◆ **TASK DETAILS**
Find the line with "A: The heat of formation is -0.23 eV/atom." in the entries below. Repeat it, every following line, and the line with "Answer: theoretical direct", exactly and with nothing added.

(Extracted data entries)
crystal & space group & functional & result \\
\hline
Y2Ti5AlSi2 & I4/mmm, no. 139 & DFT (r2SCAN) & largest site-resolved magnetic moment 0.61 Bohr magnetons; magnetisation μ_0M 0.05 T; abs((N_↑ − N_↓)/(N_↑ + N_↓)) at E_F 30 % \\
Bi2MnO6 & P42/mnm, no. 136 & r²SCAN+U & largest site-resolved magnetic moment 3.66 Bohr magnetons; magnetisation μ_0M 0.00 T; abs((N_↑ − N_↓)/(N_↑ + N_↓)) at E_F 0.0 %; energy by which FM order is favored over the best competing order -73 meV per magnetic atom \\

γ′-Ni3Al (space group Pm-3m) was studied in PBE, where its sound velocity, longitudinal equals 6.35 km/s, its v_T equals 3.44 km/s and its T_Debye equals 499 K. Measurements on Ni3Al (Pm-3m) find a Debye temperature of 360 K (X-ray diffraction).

...

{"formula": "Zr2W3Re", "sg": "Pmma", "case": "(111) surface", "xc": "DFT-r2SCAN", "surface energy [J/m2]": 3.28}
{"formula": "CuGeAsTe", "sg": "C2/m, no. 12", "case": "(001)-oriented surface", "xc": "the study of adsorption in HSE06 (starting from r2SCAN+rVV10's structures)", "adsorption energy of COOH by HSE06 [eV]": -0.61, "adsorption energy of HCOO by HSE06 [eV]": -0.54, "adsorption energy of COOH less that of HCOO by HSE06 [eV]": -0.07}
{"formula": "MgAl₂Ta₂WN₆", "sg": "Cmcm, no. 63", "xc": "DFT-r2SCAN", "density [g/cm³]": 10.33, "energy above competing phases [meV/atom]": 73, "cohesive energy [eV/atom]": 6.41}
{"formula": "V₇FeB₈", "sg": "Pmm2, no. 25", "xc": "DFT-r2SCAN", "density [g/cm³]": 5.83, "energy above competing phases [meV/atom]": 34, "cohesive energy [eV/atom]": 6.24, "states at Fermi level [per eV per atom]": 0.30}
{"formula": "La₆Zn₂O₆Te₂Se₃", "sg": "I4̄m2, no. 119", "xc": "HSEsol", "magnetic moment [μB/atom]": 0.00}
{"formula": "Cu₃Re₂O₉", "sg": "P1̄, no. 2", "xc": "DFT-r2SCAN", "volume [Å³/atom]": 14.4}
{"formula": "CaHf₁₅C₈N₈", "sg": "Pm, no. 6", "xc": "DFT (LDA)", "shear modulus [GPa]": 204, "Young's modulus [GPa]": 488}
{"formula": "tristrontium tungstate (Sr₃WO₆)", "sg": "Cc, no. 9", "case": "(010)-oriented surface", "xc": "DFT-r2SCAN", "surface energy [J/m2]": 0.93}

...

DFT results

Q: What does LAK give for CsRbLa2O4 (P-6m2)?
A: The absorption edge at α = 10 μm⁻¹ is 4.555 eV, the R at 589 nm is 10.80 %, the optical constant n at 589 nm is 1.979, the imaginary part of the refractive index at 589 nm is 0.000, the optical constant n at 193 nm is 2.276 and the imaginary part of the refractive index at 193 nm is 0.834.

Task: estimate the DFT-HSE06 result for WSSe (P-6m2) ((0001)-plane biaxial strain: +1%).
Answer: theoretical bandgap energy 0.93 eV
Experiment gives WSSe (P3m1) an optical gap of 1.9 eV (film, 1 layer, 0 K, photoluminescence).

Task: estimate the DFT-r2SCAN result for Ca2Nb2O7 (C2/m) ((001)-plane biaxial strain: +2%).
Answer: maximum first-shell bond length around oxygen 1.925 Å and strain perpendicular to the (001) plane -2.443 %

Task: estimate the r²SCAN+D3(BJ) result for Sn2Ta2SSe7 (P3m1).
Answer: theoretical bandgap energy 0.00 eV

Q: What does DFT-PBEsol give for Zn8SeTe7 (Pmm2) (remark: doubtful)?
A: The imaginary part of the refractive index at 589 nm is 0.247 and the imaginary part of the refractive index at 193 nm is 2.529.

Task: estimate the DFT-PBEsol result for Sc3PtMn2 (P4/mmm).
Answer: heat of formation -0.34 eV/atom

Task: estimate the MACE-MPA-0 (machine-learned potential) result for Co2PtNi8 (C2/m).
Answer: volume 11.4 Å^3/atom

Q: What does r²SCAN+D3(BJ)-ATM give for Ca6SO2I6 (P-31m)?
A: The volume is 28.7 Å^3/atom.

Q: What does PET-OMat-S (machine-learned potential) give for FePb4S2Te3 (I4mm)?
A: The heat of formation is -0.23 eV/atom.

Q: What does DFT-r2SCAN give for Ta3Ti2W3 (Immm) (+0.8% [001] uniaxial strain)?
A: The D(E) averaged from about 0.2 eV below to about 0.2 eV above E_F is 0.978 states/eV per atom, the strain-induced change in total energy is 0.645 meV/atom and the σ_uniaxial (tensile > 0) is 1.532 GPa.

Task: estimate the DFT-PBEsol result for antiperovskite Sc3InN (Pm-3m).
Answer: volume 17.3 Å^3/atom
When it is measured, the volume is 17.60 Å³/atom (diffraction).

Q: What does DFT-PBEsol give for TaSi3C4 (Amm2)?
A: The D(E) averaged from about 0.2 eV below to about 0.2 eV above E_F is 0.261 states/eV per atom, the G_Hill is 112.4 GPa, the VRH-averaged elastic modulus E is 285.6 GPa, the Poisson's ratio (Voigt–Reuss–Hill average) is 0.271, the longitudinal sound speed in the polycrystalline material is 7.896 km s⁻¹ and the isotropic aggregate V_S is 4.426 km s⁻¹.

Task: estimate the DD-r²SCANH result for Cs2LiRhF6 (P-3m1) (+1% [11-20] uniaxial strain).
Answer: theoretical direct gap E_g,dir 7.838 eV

◆ **OUTPUT FOR THIS EXERCISE**
A: The heat of formation is -0.23 eV/atom.

Q: What does DFT-r2SCAN give for Ta3Ti2W3 (Immm) (+0.8% [001] uniaxial strain)?
A: The D(E) averaged from about 0.2 eV below to about 0.2 eV above E_F is 0.978 states/eV per atom, the strain-induced change in total energy is 0.645 meV/atom and the σ_uniaxial (tensile > 0) is 1.532 GPa.

Task: estimate the DFT-PBEsol result for antiperovskite Sc3InN (Pm-3m).
Answer: volume 17.3 Å^3/atom
When it is measured, the volume is 17.60 Å³/atom (diffraction).

Q: What does DFT-PBEsol give for TaSi3C4 (Amm2)?
A: The D(E) averaged from about 0.2 eV below to about 0.2 eV above E_F is 0.261 states/eV per atom, the G_Hill is 112.4 GPa, the VRH-averaged elastic modulus E is 285.6 GPa, the Poisson's ratio (Voigt–Reuss–Hill average) is 0.271, the longitudinal sound speed in the polycrystalline material is 7.896 km s⁻¹ and the isotropic aggregate V_S is 4.426 km s⁻¹.

Task: estimate the DD-r²SCANH result for Cs2LiRhF6 (P-3m1) (+1% [11-20] uniaxial strain).
Answer: theoretical direct gap E_g,dir 7.838 eV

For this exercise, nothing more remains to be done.